» **WHAT THIS TASK INVOLVES**:
Nothing but the lines holding the string "orthorhombic" should appear in the answer. Copy them from the entries.

(Stored dataset items)
Computed values

Compound & Space group & Case & experiment & Theory & Volume [Å³/atom] \\
\hline
NbW2CrAs2 & P4mm, tetragonal & - & - & DFT (PBE) & 16.0 \\
InGaAlAs2Sb & Pmm2, orthorhombic & (1+1) SL & - & PET-OMat-S (machine-learned potential) & 27.7 \\
CaPbCl4 & R-3m & 2 + 2 superlattice & - & DFT (PBEsol) & 26.0 \\
PbSiC2 & P63mc, hexagonal & - & - & PBE+D3(BJ) & 14.2 \\
AgCuPdSn & Pmn21, orthorhombic & - & - & DFT (PBEsol) & 15.9 \\
cubic LaAlO3 & - & - & volume = 11.11 Å³/atom (diffraction) & SevenNet-0 (machine-learned potential) & 11.1 \\
zinc blende AlP & F-43m, cubic & - & - & GFN1-xTB (tight binding) & 21.5 \\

» **REPLY TO THE TASK**:
InGaAlAs2Sb & Pmm2, orthorhombic & (1+1) SL & - & PET-OMat-S (machine-learned potential) & 27.7 \\
AgCuPdSn & Pmn21, orthorhombic & - & - & DFT (PBEsol) & 15.9 \\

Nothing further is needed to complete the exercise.